Nowadays anywhere there is nature, trains are also found. Soon there will no longer be a single colossus of a mountain that people have not yet begun to pierce for the sake of transport, civilization, and pleasure. There is no shortage of cable cars, and all of this is good, for it sets hands and minds in beneficial motion. To be sure, traveling by train for pleasure or business can also be quite perilous, as recent accidents have taught us; bridges can collapse, tracks can suddenly jut up in a fury and fling the train about, two trains can, owing perhaps to an oversight on the part of a single responsible official in the middle of a forest where no human habitations can be found far and wide, crash into each other—what horrific things! Or a fire can suddenly break out within a flying train, or else the train can—in holy Russia for example—be attacked by bandits. These are things that, it appears to me, display a blanched, solemn visage, but at least occurrences of this sort are met with only very rarely. Mankind cannot, after all, abandon something so
advantageous
just because of certain dangers, and the steam locomotive with all the cars hanging on behind does represent an unmistakable advantage.

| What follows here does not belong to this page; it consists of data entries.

added and the lowest of our mechanisms for each, r²SCAN+rVV10 was off by 0.35 eV on average (132% of their mean size), and too low in each. On the same structures the error was 0.32 eV (121%) in HSE06-D3(BJ), 0.25 eV (94%) in rev-vdW-DF2, 0.24 eV (88%) in RPBE. Of 4 differences over 0.3 eV between those cases, r²SCAN+rVV10 had the right sign in 4, and was off by 0.14 eV (30%) on average. An apparent activation energy of sticking is only a rough measure of the saddle's energy from the gas. RPBE has no dispersion term, so can put a state that dispersion binds, as it does a large adsorbed molecule, far too high. The methods' agreement is therefore also counted without it. A value “on a cluster” is a hybrid's on the slab, corrected to the named method on a cluster that is cut from it, and so isn't independent of that hybrid's."}, {"for": ["at two top atoms that face each other across a trough (bare Si and bare Si)"], "about": "Plane-wave PAW DFT on slabs in the DFT code, with no zero-point terms. A learned potential proposed the structures, r²SCAN+rVV10 converged them, and any other method is a single point on those. This sort of step missed our check against measurements. Against 5 measured activation energies of hydrides' and HCl's sticking on Si(001) and Ge(001), with zero-point terms added and the lowest of our mechanisms for each, r²SCAN+rVV10 was off by 0.35 eV on average (132% of their mean size), and too low in each. On the same structures the error was 0.32 eV (121%) in HSE06-D3(BJ), 0.25 eV (94%) in rev-vdW-DF2, 0.24 eV (88%) in RPBE. Of 4 differences over 0.3 eV between those cases, r²SCAN+rVV10 had the right sign in 4, and was off by 0.14 eV (30%) on average. An apparent activation energy of sticking is only a rough measure of the saddle's energy from the gas. RPBE has no dispersion term, so can put a state that dispersion binds, as it does a large adsorbed molecule, far too high. The methods' agreement is therefore also counted without it."}], "members": [{"member": "at two bonded surface atoms (bare Si and bare Si)", "note": "Its own record lists a doubt.", "r²SCAN+rVV10": -2.65, "HSE06-D3(BJ)": -2.78, "rev-vdW-DF2": -2.42, "RPBE": -1.78}, {"member": "at two top atoms that face each other across a trough (bare Si and bare Si)", "note": "Its own record lists a doubt.", "r²SCAN+rVV10": -2.64, "HSE06-D3(BJ)": -2.86, "rev-vdW-DF2": -2.63, "RPBE": -1.95}], "agreement": {"margin": 0.03, "all methods but RPBE": {"on_each_member's_sign": {"agree": 2, "disagree": 0}, "on_each_pair's_order": {"agree": 0, "disagree": 0, "too_close_to_tell": 1}}, "all methods": {"on_each_member's_sign": {"agree": 2, "disagree": 0}, "on_each_pair's_order": {"agree": 0, "disagree": 0, "too_close_to_tell": 1}}, "HSE06-D3(BJ) against r²SCAN+rVV10": {"on_each_member's_sign": {"agree": 2, "disagree": 0}, "on_each_pair's_order": {"agree": 0, "disagree": 0, "too_close_to_tell": 1}, "mean_difference": -0.175, "mean_absolute_difference_as_percent_of_the_mean_size": 6.6, "mean_absolute_difference_in_changes_between_members_as_percent_of_their_mean_size": null}, "rev-vdW-DF2 against r²SCAN+rVV10": {"on_each_member's_sign": {"agree": 2, "disagree": 0}, "on_each_pair's_order": {"agree": 0, "disagree": 0, "too_close_to_tell": 1}, "mean_difference": 0.12, "mean_absolute_difference_as_percent_of_the_mean_size": 4.5, "mean_absolute_difference_in_changes_between_members_as_percent_of_their_mean_size": null}, "RPBE against r²SCAN+rVV10": {"on_each_member's_sign": {"agree": 2, "disagree": 0}, "on_each_pair's_order": {"agree": 0, "disagree": 0, "too_close_to_tell": 1}, "mean_difference": 0.78, "mean_absolute_difference_as_percent_of_the_mean_size": 29.5, "mean_absolute_difference_in_changes_between_members_as_percent_of_their_mean_size": null}}}]}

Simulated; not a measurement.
{"series": "Thermal ALD on RuAl(100) with Al(N(CH3)2)3 and then H2", "what_changes": "the metal's precursor", "about": "These values are gathered from the members' own records, and the series may have further members that aren't given here. A pair of members is compared in the methods that have both. The methods disagree on it if two put it in opposite orders, each by more than any stated margin, and it's otherwise too close to tell if one is within that margin. Signs are counted likewise. A percentage is null where the mean size is within the margin. Agreement between methods doesn't show that they're right.", "quantities": [{"quantity": "the lowest temperature at which the precursor by itself goes on depositing its metal, or a carbide, nitride, oxide or phosphide of it, in K", "methods_and_checks": ["Our own mean-field simulations of thermal ALD on one face of the film, every 25 °C from 50 to 650 °C, with rate constants from plane-wave DFT: rev-vdW-DF2's structures and vibrations, and each functional's single points. Doses are 10 Pa of the precursor for 2 s and 100 Pa of each co-reactant for 10 s. optB88-vdW is close kin to rev-vdW-DF2, and RPBE has no dispersion, which can give a molecule a false barrier to landing. The model has only the film's own surface and buries free carbon only where a quantity says so, so it can miss the decomposition that ends a real window. It assumes that by-products never return, so that an uphill cycle can run, that a dose of Si or B limits itself, and that just one layer of a compound film can react in a cycle, and mixes freely. It also assumes that H and a co-reactant's own species don't crowd the precursor's, though in DFT's layers they do. Many windows rest on that, so a note gives rev-vdW-DF2's value with shared crowding where it differs. Each cycle has its own list of steps, whose choice can change a carbon-bearing precursor's growth hundreds of times, and decide whether there is any. A full layer can jam, since a step's products need their whole size in it, which can give a false lack of growth. Growth can be very sensitive to those sizes: making one residue 7% smaller cut one cycle's a hundredfold, and giving fragments that differ only in H their own sizes, in place of one, moved some onsets by over 200 K, in several functionals alike. Growth counts as the film's where it's near its composition, the precursor doesn't go on depositing with its residues, and no one foreign solid stays favoured, with over one atom a nm² of its foreign elements on the face, through all the doses (in unlimited growth, the precursor's). One usually is after some dose, so a real film may be impure. All four functionals put every checked deposition from a halide, a carbonyl or RuO4 too far uphill, by about half of its enthalpy's mean size, so a lack of growth, or etching, may be false even where they agree. This model missed our pass mark against published processes (70% of each outcome right, and temperatures within 50 K, better than guessing their median and 75% in order). So did an earlier version, whose cases guided its changes. It ran at its own doses, on flat faces, and is fitted to no case, but wasn't built blind to any. Growth counted, self-limited or not, at any temperature that the paper tried, unless one foreign solid stayed favoured. The figures are rev-vdW-DF2's. Its new cases are too few for a pass. Of 6 processes that grew the metal, it grew it in 3, but all of those are just old cases with one more dose. In 6 that grew an oxide or a nitride, it grew no metal, but nothing else either. For 7 precursors, its temperatures of decomposition were a mean 226 K from 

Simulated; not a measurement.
{"material": "amorphous Al₀.₉Ta₀.₁O₁.₆ on InGaSb₂", "family": "amorphous insulators on silicon, germanium and other cubic channels", "design": {"channel": "InGaSb2", "host": "Al", "guest": "Ta", "share": 0.1, "nitrogen": 0}, "what": "one periodic stack of amorphous Al₀.₉Ta₀.₁O₁.₆ and InGaSb₂(001), with two interfaces", "formula": "Al67Ga24In24Ta7O130Sb40", "method": "A stack is periodic, with two abrupt interfaces on InGaSb₂(001), and has no native oxide, interlayer, hydrogen or fixed charge. Both of the channel's faces end in Ga and In. The insulator has just enough extra anions to take the electrons of the faces' cut bonds. The channel is an unstrained, ordered cell of eight atoms, and not a random alloy. The insulator was melted and quenched between the faces by the learned potential PET-MAD, with every mass set to 25 u, under restraints that keep the channel whole, its back bonds free of anions, the anions apart and the film unpolarised. Then r²SCAN relaxed it for up to about eight steps at one k-point, with the channel's inner planes held, and lined up the two sides by the potentials at their atoms. The insulator's edges are medians over 6 cells of the glass alone, which PET-MAD quenched and r²SCAN relaxed. They are from PBE0 with 1/ε∞ of exact exchange, in one snapshot of PET-MAD's zero-point and 300 K vibrations. The channel's edges are HSE06's at r²SCAN's lattice, with the valence edge raised as spin–orbit coupling raises r²SCAN's. The code is our DFT code, but for the channel's lattice and spin–orbit shift and the glass's ε∞, which are VASP's.", "check_against_measurements": {"summary": "This method failed its check, against internal photoemission from one group on 12 channels and photoemission from seven groups on silicon. Between channels, a change in the insulator's conduction edge over the channel's valence edge was 0.68 eV off (root mean square), where 0.5 was allowed and predicting no change gives 0.70. A change of insulator was 0.69 eV off for electrons, against 0.64, and 0.87 for holes, against 0.92. Without silica, both were about twice as far off as predicting no change. Against internal photoemission, the conduction edges of insulators other than silica lay 0.5 eV too low on silicon, on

Many a person has already been liberated from torments, worries, and annoyances by his peaceful journey in a quiet compartment, using the railway to put his pressing plans and thoughts more or less in order in the course of long, possibly nocturnal journeys. Here the foolishnesses and pettinesses of quotidian life fall silent, triumph as they may in their usual milieu. Today one can rest while completing a journey. But one can also easily experience the most tender
adventures
, above all on express trains. How? This is something every person must discover on his own. I now come to a close, looking forward to the train trip I shall soon be making. To be honest, I don't travel much, and this is why the thought of travel fills me with such longing.